Irish bookmaker Boylesports has confirmed it will look at buying up to 400 UK betting shops that must be sold by the combined Ladbrokes and Gala Coral group to meet merger rules.

Earlier today the UK Competition and Markets Authority (CMA) said Ladbrokes and Coral might have to sell 350 to 400 betting shops in order for their proposed merger to be cleared.

Reacting to the decision, Irish company Boylesports said it had thrown up a chance to expand on a large scale.

"We welcome this morning's decision by the UK's Competition and Markets Authority concerning the proposed merger of Ladbrokes and Gala Coral. The possible availability of between 350 and 400 shops offers a clear opportunity for Boylesports to realise its long-term ambition to develop a significant retail presence in the UK."

Company’s founder John Boyle has previously estimated that the company would spend over £100m to enter the British market in scale.

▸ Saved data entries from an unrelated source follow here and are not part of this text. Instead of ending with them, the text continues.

TiSnO₄ (010) (Cmmm)
functional: HSE06, as a correction to r2SCAN+rVV10
remark: the crystal distorts in a learned potential
ionisation energy by HSE06: 8.33 eV
electron affinity by HSE06 at the most stable face: 4.90 eV

RbErHgTe₃ (010) (Cmcm)
functional: HSE06, as a correction to r2SCAN+rVV10
remark: 4f levels left out
ionisation energy by HSE06: 3.19 eV
electron affinity by HSE06 at the most stable face: 1.60 eV

diaspore (AlO(OH)), (100) surface plane
functional: HSE06, as a correction to r2SCAN+rVV10
ionisation energy by HSE06: 7.72 eV
electron affinity by HSE06 at the most stable face: -0.02 eV

zinc-blende Ge₀.₅Si₀.₅ (210) (F4̄3m)
functional: HSE06, as a correction to r2SCAN+rVV10
ionisation energy by HSE06: 4.83 eV
electron affinity by HSE06: 3.77 eV

KAlTe₂ (110) (I4/mcm)
functional: HSE06, as a correction to r2SCAN+rVV10
remark: about 2.3 eV more on a face of like energy
ionisation energy by HSE06: 3.51 eV
electron affinity by HSE06 at the most stable face: 1.09 eV

In7GaSb8 (P-4m2), (100) surface
functional: HSE06, as a correction to r2SCAN+rVV10
ionisation energy by HSE06: 4.74 eV
electron affinity by HSE06 at the most stable face: 4.12 eV

SiSe (100) (Pnma)
functional: HSE06, as a correction to r2SCAN+rVV10
ionisation energy by HSE06: 4.57 eV
electron affinity by HSE06: 4.16 eV

SrPrCuSe₃ (101) (Pnma)
functional: HSE06, as a correction to r2SCAN+rVV10
remark: 4f levels left out
ionisation energy by HSE06: 6.12 eV
electron affinity by HSE06 at the most stable face: 4.33 eV

CuAu-ordered GaSb₀.₅As₀.₅ (100) (P4̄m2)
functional: HSE06, as a correction to r2SCAN+rVV10
remark: about 0.5 eV less on a face of like energy
ionisation energy by HSE06: 4.88 eV
electron affinity by HSE06 at the most stable face: 4.10 eV

ordered Ga₀.₅Al₀.₅N (101̄0) (P3m1)
functional: HSE06, as a correction to r2SCAN+rVV10
ionisation energy by HSE06: 6.48 eV
electron affinity by HSE06: 2.23 eV

CdAlSbTe (R3m), (11-20) surface
functional: HSE06, as a correction to r2SCAN+rVV10
ionisation energy by HSE06: 5.31 eV
electron affinity by HSE06 at the most stable face: 3.30 eV

Nd₂TeS₂ (0001) (P3̄m1)
functional: HSE06, as a correction to r2SCAN+rVV10
remark: about 0.8 eV less on a face of like energy; 4f levels left out
ionisation energy by HSE06: 6.18 eV
electron affinity by HSE06 at the most stable face: 3.85 eV

CdGeAsP (110) (I2₁2₁2₁)
functional: HSE06, as a correction to r2SCAN+rVV10
ionisation energy by HSE06: 5.33 eV
electron affinity by HSE06: 4.20 eV

Hg₃VO₂F₆ (0001) (R3̄m)
functional: HSE06, as a correction to r2SCAN+rVV10
ionisation energy by HSE06: 7.87 eV
electron affinity by HSE06 at the most stable face: 5.35 eV

CuGa3As2Te2 (Fmm2), (100) surface, against: water
functional: HSE06, as a correction to r2SCAN+rVV10
remark: from the mean of two faces 0.3 eV apart
ionisation energy by HSE06: 5.08 eV
electron affinity by HSE06: 3.88 eV

PrCrTeO₆ (101̄2) (P3̄1c)
functional: HSE06, as a correction to r2SCAN+rVV10
remark: 4f levels left out
ionisation energy by HSE06: 7.38 eV
electron affinity by HSE06 at the most stable face: 2.97 eV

Calculated properties

HSE gives SrZnAsF (space group P4/nmm) a calculated band gap of 1.50 eV. r2SCAN+rVV10 gives Cu2ZnSiTe2Se2 (space group Fmm2) a crystallographic density Dx of 5.60 g/cm^3, an energy relative to competing phases of 46 meV per atom and a cohesive energy per atom of 3.45 eV atom⁻¹. r²SCAN predicts that NbO₄Sr₂ (space group I4/mmm, tetragonal) has a crystallographic density Dx of 5.40 g/cm^3, an energy relative to competing phases of 28 meV per atom, a cohesive energy per atom of 6.10 eV atom⁻¹ and a DOS at the Fermi level of 0.24 per eV per atom. HSE gives tetragonal tungsten trioxide (space group P4/nmm, tetragonal) a calculated band gap of 1.74 eV. In experiments on WO3 (P21/c), the band gap is 2.8 eV (n-type). r2SCAN+rVV10 predicts that Ag₅Ga (space group P6̄2m, hexagonal) has a crystallographic density Dx of 10.10 g/cm^3, an energy relative to competing phases of 13 meV per atom, a cohesive energy per atom of 3.15 eV atom⁻¹ and a DOS at the Fermi level of 0.23 per eV per atom. HSE predicts that Ge₂IrY₂ (space group C2/m, monoclinic) has a volume per atom of 20.6 A^3/atom. r²SCAN predicts that InNbO₃ (space group R3̄, rhombohedral) (gap: HSE06, wavelength: 589, thickness: 500) has a calculated Kane parameter Ep for the transition across the lowest direct bandgap of 0.00 eV. the study of a defect (r2SCAN+rVV10, against HSE06's band edges, with one trapped carrier's self-interaction removed) predicts that the P_Se defect in Cd₂MgSe₄Zn (space group I4̄, tetragonal) has a ΔHf of the defect at EF = E_VBM + Eg/2 in its most favorable growth limit of 1.08 eV. r2SCAN+rVV10 gives K₂Se₅Th₂ (space group Cmce, orthorhombic) a crystallographic density Dx of 5.92 g/cm^3, an energy relative to competing phases of 15 meV per atom and a cohesive energy per atom of 5.02 eV atom⁻¹. r2SCAN+rVV10 gives Gd2SiO5 (space group P21/c) a heat of formation of -3.63 eV atom⁻¹. r2SCAN+rVV10 predicts that Ge₁₅In₁₆OsTe₄₈ (space group P31m, trigonal) has a total magnetic moment per atom of 0.00 μB per atom. HSE06, as a correction to r2SCAN predicts that the (010) surface of MgNb2O6 (space group Pbcn) (remark: about 0.7 eV less on a face of like energy) has a depth of the HSE06 conduction band minimum below the vacuum level of 3.21 eV and an ionization energy I from DFT-HSE06 of 8.51 eV.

Boylesports is the biggest independent betting chain in the Republic and has operations in Northern Ireland, where it was first established.

Boylesports has previously made a €25m bid to acquire Ladbrokes’ Irish arm, but the bid was rejected by an Examiner appointed to the business.

The CMA said an independent panel identified 659 local areas “where it provisionally found that the merger (of Ladbrokes and Gala Coral) may be expected to result in a substantial loss of competition, which could lead to a worsening of the offer made to customers at both a local and national level.”

“Although online betting has grown substantially in recent years, the evidence we’ve seen confirms that a large number of customers still choose to bet in shops - and many would continue to do so after the merger,” a spokesman said.

“For these customers, competition comes from the choice of shops in their local area... we’re also concerned that such a widespread potential reduction in competition at the local level could worsen those elements that are set nationally such as odds and betting limits,” he added. Ladbrokes won shareholder backing for the £2.3bn merger despite opposition from Irish financier Dermot Desmond.